## What to work on
According to the forum thread on synchronization in PJob, which method does the resource manager call to add new processes to the job?

## Provided text
=== Begin Enclosure ===

The only way I can see this occurring is if getAttributeIndexSet is called during removeProcessesByJobRanks
So you probably need to synchronize processAttributesMap
(In reply to comment #5) > So you probably need to synchronize processAttributesMap I've synchronized the following PJob methods getAttributeIndexSet(D) getProcessAttributeKeys(BitSet) getProcessAttributes(BitSet) getProcessAttributes(String, BitSet) removeProcessesByJobRanks(BitSet) I've committed these.
Thanks. Let's hope that fixes the problem. I'll reopen if I see the problem again.
Unfortunately this now causes a deadlock in the model when the debugger launches. Currently launching more than a one process debug job deadlocks the UI in HEAD. The problem is that the resource manager calls PJob#addProcessesByJobRanks to add new processes to the job. This in turn calls PJob#fireNewProcesses to indicate the new processes have been created. The debug view has registered a handler on the job to get notified of process changes and is called when this happens. The handler in turn calls getAttribute() to find the status of the process (in order to display the correct icon). This calls PProcess#getAttribute which calls PJob#getProcessAttribute. Since both PJob#addProcessesByJobRanks and PJob#getProcessAttribute are synchronized, we get a deadlock. The synchronization used on PJob (and the other model element classes) needs to be checked to ensure that this kind of deadlock can't occur. I'd say you need to use finer grain synchronization than the whole method, particularly on methods that invoke handlers.

=== End Enclosure ===

## Given records
=== Begin Enclosure ===

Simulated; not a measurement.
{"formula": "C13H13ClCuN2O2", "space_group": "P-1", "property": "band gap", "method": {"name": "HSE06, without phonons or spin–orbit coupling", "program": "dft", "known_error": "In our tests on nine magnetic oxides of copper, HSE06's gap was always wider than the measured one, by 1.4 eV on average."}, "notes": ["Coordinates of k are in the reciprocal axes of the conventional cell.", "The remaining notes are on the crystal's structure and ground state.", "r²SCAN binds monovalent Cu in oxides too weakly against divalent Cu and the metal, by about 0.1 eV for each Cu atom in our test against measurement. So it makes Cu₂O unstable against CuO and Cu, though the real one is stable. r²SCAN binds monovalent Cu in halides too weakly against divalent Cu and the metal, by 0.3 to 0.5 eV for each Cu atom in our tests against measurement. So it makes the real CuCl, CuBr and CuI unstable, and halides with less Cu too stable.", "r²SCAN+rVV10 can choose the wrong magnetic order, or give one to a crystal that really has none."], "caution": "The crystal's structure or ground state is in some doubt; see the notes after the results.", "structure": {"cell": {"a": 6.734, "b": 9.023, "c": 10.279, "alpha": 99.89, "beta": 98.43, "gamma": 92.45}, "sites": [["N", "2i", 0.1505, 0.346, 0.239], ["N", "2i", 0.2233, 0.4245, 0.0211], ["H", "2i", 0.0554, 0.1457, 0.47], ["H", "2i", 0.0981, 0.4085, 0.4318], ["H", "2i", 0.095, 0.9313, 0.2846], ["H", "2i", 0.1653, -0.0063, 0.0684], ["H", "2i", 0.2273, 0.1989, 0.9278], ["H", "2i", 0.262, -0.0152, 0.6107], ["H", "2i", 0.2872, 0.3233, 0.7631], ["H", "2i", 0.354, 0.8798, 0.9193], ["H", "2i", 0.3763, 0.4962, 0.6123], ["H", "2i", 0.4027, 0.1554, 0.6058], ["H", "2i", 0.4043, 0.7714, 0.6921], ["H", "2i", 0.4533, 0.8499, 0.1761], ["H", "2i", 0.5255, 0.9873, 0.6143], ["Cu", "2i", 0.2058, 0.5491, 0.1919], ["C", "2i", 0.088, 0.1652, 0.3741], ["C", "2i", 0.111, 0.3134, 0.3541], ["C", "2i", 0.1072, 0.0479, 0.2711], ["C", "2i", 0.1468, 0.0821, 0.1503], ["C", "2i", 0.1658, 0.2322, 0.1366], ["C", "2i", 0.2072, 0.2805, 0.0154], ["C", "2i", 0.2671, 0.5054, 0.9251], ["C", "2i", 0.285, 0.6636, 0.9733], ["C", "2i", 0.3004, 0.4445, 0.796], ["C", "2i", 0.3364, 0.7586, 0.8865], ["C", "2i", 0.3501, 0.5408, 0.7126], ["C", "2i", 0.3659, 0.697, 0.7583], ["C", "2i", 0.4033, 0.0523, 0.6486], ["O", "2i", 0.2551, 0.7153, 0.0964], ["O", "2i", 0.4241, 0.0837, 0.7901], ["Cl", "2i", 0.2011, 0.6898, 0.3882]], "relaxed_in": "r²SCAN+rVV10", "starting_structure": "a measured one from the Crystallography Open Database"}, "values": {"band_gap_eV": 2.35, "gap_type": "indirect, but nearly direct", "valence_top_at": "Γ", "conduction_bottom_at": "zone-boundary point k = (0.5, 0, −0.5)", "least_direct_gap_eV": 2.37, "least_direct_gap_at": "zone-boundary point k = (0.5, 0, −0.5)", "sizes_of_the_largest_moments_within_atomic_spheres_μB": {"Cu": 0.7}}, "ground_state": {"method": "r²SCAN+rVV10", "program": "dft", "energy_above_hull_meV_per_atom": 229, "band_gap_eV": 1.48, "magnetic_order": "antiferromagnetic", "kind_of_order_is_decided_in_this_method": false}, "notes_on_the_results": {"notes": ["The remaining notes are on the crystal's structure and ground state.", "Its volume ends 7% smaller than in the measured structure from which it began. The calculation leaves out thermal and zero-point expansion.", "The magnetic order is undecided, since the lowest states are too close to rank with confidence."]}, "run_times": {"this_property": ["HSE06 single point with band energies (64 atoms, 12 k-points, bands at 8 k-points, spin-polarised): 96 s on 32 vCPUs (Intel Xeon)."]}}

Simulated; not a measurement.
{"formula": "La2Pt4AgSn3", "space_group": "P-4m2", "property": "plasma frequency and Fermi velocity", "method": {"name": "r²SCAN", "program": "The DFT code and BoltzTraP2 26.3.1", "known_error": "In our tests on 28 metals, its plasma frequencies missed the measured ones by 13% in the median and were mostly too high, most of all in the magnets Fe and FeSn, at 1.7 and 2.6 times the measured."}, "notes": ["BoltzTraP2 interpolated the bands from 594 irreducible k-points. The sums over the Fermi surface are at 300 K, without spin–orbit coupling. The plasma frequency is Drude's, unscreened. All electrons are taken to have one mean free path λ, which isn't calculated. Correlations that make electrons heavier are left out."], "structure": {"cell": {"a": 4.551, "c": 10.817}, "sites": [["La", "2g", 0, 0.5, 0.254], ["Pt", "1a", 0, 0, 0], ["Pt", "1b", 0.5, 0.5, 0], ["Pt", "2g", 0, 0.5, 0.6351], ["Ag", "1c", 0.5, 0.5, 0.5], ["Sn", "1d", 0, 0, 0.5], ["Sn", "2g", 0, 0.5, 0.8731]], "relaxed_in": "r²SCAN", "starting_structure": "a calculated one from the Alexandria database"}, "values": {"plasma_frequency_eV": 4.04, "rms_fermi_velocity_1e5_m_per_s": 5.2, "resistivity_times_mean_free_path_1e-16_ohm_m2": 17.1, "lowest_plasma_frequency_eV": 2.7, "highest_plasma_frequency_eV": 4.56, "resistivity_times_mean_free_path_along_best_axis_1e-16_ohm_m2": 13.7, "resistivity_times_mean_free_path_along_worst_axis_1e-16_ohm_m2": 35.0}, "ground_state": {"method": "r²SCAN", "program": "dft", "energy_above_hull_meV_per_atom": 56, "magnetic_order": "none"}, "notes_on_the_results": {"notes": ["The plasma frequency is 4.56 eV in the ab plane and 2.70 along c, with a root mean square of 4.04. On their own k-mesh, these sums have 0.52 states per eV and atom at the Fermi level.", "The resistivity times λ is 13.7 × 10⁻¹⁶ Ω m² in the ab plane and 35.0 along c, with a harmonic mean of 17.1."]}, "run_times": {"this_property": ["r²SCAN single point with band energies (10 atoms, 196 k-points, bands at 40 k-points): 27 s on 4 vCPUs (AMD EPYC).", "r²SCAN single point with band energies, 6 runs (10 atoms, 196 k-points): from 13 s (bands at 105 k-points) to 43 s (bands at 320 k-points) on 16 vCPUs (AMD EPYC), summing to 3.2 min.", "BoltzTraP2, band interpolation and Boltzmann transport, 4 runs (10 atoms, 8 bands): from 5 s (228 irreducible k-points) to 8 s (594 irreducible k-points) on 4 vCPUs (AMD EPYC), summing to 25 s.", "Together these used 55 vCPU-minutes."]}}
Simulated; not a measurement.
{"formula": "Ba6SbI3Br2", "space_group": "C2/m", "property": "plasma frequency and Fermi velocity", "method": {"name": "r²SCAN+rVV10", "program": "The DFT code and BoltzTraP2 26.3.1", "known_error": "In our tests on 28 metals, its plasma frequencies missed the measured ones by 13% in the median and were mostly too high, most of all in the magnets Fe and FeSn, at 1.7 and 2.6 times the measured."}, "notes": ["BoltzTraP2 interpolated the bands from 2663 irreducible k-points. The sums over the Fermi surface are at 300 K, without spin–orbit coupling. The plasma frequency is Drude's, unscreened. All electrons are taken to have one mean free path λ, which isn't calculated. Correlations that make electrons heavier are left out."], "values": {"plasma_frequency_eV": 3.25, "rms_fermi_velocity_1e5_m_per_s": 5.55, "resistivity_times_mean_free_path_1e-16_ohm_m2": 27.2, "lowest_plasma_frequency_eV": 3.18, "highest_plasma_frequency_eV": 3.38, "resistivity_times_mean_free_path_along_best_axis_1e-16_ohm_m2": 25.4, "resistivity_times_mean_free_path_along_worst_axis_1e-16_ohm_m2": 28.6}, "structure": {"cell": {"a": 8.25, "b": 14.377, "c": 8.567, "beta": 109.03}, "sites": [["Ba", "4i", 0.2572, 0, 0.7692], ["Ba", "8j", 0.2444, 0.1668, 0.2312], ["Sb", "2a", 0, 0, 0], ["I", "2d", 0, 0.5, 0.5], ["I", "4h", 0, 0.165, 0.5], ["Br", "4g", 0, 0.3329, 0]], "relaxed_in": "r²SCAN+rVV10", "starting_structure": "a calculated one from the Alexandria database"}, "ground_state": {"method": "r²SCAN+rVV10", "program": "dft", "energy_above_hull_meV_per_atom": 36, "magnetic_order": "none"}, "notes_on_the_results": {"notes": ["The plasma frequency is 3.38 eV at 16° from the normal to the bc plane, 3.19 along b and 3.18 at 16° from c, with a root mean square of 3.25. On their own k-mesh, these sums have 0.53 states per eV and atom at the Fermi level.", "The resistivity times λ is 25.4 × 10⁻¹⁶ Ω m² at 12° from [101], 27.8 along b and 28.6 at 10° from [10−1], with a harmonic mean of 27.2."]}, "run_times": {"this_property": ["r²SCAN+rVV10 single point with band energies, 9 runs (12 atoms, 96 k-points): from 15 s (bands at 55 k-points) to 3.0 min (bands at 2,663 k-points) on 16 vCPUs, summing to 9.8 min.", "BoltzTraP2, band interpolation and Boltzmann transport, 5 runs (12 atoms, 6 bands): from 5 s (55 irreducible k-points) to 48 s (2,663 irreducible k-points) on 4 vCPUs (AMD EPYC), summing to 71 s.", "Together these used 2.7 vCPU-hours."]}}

=== End Enclosure ===

## Answer area
PJob#addProcessesByJobRanks